> **TASK INSTRUCTIONS**:
Using the mailing-list message on invariant.start, answer these questions.
(a) Which step in the numbered list at the start of the message is labeled "Bonus points"?
(b) At what time on Fri, Aug 5, 2016 did Sanjoy Das write the quoted message that opens with "Hi Daniel,"?
(c) According to the quoted definition of invariant.start, what is the referenced memory location until an llvm.invariant.end that uses the return value?
PASSAGE FOR REVIEW below:
[PATCH] D23214: [MDA] Treat invariant.start as non-dependence

Daniel Berlin via llvm-commits llvm-commits at lists.llvm.org
Fri Aug 5 13:26:34 PDT 2016


to be 100% concrete, these are what i think you would have to do to move
forward sanely with MemDep (MemSSA didn't built the API this way, so it
doesn't have these issues), and still provide the existing users what they
are using it for.

1. Either verify that nobody is depending on MDA to give them clobbers for
invariant start/end (maybe they are all dead? Things definitely depend on
it for lifetime.start/lifetime.end clobbers).
Assuming some still exist, provide an API that, given a load, tells where
starts being invariant/ends being invariant.  Change existing users to use
that.

2. (Optional bonus): Do the same for lifetime markers, which are the other
intrinsics here marked the same way.

3. Handle the issues of hoisting/sinking *the intrinsic calls themselves*
somehow, as moving them breaks stuff since you are extending the
invariantness range

4. (Optional bonus) Same for lifetime.start/end

5. (Bonus points) Think about the issue of hoisting/sinking *operations
past them* (IE if you hoist a load above the invariant marker, it's now not
invariant).  Not sure what should happen here, if anything.  But it does
mean whatever attribute they get marked with may not want to block hoisting
past.


On Fri, Aug 5, 2016 at 12:48 PM, Daniel Berlin <dberlin at dberlin.org> wrote:

>
>
> On Fri, Aug 5, 2016 at 12:40 PM, Sanjoy Das <sanjoy at playingwithpointers.co
> m> wrote:
>
>> Hi Daniel,
>>
>> Daniel Berlin wrote:
>> > I really want to say yes, but ....
>> >
>> > 1. Your argument is identical for the other intrisics right above it.
>> > None of them touch memory in practice.
>> > 2. MDA is deliberately returning it as a Dep so that things know where
>> > the invariants start and end (again, same with lifetime markers).
>> > I realize this is not ideal (and in fact, sucks), but things depend on
>> it.
>> >
>> > 3. Without this, you will enable hoisting that is not allowed, if things
>> > use MDA to perform hoisting.
>> >
>> > You cannot move the invariant start and end calls, and MDA saying they
>> > are read-only will enable them to be moved.
>>
>> Are you saying that they'll get speculated out of control flow?
>
>
> Yes, i'm saying the  mechanism currently used to keep them from moving is
> to say they read/write memory.
>
> That
>> does not seem safe -- how does LLVM know that they won't segfault?
>>
>
>
> I'm not sure i understand.
> These are invariant start and end markers, they generate no real code.
> If you move them, the problem is that the definition of invariant.start
> says:
> "This intrinsic indicates that until an llvm.invariant.end that uses the
> return value, the referenced memory location is constant and unchanging.
> "
>
> So if you hoist/sink start or end , you change the bounds of where the
> memory is unchanging.
End of PASSAGE FOR REVIEW.
EXTRACTED ENTRIES below:
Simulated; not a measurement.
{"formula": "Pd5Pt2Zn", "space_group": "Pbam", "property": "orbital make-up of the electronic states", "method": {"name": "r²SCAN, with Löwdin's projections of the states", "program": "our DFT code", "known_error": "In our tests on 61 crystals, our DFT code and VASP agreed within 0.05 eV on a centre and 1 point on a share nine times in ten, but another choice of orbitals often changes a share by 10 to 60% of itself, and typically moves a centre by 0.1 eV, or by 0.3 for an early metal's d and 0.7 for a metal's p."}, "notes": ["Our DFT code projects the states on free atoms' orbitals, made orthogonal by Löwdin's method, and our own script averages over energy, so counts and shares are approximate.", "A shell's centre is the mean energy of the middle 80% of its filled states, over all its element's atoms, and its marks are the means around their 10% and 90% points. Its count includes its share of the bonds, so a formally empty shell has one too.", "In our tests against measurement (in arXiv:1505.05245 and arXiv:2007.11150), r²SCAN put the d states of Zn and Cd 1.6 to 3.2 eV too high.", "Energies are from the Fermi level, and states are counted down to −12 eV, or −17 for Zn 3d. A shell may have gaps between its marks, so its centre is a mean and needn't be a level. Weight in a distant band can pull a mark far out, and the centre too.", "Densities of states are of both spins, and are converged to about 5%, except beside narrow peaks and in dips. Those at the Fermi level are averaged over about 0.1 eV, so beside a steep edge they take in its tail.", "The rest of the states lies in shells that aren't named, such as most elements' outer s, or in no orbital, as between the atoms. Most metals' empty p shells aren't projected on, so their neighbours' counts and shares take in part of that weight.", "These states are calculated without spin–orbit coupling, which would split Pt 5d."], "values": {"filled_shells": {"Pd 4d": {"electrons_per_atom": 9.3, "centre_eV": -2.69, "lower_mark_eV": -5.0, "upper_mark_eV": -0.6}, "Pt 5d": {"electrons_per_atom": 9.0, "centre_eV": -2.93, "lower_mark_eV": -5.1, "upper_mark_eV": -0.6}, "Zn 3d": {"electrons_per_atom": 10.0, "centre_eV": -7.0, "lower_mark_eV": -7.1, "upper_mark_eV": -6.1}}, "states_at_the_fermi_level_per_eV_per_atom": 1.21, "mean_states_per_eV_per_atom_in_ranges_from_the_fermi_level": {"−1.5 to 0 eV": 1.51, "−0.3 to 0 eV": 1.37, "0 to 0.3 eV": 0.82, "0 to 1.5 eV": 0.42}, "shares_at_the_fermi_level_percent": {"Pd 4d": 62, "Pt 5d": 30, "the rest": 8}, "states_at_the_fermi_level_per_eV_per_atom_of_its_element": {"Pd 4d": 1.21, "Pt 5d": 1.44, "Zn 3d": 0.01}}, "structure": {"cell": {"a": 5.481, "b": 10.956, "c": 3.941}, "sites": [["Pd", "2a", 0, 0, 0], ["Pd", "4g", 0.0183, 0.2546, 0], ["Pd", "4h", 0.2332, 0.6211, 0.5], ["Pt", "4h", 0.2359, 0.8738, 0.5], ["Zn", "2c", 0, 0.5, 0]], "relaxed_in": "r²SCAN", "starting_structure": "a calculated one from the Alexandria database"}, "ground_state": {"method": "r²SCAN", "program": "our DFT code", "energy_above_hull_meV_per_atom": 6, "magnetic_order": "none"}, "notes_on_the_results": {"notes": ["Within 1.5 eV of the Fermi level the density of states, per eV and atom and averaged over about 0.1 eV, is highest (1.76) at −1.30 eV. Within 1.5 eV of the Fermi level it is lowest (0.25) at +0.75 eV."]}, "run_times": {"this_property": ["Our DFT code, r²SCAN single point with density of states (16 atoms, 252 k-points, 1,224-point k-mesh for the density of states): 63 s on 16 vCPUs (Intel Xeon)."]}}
End of EXTRACTED ENTRIES.
EXTRACTED ENTRIES below:
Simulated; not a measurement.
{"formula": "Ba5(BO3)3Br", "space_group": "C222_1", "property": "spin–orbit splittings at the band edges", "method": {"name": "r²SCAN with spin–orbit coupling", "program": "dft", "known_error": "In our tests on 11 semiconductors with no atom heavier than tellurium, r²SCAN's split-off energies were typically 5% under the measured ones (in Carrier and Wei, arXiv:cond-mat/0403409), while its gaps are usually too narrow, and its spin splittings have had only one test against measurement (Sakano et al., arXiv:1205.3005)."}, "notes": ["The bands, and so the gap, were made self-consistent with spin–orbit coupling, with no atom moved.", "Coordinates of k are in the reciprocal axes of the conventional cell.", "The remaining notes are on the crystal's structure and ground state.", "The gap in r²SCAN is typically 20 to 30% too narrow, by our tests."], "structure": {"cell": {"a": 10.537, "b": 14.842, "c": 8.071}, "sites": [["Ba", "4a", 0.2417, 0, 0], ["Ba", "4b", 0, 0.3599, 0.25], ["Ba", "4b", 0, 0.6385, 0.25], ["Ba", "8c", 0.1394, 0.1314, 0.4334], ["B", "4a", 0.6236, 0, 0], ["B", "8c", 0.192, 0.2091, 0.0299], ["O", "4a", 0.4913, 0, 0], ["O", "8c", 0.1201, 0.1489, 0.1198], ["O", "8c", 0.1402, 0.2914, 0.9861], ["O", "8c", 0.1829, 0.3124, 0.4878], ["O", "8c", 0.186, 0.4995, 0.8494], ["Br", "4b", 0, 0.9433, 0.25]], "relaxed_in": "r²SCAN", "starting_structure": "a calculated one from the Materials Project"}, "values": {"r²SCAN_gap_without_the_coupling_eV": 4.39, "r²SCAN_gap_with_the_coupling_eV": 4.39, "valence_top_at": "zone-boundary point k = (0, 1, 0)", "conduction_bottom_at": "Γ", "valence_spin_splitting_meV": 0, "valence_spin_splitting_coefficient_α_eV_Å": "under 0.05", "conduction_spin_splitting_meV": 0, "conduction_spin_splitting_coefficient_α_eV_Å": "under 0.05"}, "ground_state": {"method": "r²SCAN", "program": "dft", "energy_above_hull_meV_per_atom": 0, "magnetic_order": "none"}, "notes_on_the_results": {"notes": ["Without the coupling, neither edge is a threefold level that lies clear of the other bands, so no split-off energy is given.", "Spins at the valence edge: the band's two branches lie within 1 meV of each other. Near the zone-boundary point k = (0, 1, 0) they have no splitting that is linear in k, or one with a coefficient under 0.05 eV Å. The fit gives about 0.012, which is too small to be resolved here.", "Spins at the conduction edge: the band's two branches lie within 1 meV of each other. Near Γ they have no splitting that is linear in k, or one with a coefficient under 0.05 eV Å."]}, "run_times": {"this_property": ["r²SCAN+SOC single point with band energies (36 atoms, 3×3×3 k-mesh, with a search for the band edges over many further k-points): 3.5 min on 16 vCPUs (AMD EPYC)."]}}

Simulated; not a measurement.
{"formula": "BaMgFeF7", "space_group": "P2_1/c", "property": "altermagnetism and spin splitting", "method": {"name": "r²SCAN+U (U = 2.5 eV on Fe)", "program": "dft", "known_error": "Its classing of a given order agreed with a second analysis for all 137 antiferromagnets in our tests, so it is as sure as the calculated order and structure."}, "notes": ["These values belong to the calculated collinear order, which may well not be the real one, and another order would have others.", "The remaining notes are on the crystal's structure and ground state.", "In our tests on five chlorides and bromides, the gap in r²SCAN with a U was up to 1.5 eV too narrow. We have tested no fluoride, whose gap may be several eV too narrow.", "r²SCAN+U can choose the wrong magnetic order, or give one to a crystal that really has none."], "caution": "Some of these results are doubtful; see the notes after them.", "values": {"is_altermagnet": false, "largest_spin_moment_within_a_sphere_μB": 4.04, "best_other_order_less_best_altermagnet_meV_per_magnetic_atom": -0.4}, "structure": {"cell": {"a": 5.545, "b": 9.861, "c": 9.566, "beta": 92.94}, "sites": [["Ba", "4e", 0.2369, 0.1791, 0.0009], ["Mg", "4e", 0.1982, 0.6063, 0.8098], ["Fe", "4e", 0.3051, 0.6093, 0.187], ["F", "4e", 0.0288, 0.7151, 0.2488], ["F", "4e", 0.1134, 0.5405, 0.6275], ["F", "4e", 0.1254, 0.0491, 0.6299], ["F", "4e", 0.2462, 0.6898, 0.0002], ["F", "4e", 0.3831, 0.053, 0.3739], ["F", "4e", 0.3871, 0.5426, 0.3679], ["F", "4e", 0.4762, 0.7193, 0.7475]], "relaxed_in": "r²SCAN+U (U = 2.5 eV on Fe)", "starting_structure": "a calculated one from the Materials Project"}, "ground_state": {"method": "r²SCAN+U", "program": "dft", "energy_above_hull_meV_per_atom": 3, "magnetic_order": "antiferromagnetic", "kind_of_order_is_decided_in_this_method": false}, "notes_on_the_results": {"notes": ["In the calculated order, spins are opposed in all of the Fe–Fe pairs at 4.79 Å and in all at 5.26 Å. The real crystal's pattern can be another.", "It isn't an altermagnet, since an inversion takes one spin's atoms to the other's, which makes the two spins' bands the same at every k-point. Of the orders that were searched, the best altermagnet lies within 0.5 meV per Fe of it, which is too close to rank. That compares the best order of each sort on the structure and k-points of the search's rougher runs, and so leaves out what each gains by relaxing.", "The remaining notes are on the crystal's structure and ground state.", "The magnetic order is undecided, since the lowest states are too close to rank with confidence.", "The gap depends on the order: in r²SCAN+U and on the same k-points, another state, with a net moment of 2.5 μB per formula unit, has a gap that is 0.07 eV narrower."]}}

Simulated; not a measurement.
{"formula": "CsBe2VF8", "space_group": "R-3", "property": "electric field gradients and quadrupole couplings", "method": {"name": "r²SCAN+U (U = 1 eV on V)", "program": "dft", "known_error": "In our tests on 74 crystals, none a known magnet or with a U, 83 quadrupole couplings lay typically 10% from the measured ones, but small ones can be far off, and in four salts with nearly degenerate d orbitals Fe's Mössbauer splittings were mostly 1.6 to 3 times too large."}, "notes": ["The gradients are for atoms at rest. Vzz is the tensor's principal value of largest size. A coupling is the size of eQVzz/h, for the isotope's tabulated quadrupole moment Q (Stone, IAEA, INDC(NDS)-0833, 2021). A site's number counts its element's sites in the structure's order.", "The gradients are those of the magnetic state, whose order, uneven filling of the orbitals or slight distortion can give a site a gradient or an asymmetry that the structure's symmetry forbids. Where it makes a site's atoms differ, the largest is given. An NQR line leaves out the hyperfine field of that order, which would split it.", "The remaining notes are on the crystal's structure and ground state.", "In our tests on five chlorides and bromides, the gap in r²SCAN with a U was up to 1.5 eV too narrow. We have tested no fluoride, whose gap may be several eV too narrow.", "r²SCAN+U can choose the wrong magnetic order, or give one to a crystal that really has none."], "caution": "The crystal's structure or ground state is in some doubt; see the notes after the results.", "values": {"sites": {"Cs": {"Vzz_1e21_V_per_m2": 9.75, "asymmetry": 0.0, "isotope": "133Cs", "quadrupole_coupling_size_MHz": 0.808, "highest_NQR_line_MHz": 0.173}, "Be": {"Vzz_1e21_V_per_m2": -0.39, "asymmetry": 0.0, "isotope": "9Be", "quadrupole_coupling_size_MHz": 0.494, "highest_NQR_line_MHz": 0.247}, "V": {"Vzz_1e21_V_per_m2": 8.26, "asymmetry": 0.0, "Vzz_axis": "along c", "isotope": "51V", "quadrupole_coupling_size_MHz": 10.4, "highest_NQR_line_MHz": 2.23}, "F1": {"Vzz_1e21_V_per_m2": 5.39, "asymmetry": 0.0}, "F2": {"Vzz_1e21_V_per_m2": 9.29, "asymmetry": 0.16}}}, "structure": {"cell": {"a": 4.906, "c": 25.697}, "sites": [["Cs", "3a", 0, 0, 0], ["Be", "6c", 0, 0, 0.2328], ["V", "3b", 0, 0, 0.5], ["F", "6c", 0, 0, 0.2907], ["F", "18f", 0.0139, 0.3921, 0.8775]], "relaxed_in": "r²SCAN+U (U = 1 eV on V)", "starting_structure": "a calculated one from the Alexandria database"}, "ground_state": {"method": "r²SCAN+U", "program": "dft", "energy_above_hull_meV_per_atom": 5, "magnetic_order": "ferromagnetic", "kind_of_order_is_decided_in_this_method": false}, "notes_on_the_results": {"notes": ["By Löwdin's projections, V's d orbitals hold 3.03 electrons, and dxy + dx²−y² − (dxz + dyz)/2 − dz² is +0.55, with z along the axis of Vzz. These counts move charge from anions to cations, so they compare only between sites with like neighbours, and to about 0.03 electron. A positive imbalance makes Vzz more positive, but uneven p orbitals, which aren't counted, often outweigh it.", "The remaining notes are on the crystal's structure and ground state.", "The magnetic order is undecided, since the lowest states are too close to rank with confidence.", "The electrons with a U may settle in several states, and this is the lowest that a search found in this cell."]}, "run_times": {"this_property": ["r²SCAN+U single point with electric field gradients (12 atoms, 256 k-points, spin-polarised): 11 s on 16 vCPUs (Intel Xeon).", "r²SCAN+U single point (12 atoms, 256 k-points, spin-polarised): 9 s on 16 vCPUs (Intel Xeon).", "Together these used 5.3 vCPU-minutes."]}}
End of EXTRACTED ENTRIES.
> **WRITTEN ANSWER**:
(a) Step 5 is labeled "Bonus points".
(b) Sanjoy Das wrote it at 12:40 PM.
(c) The referenced memory location is constant and unchanging.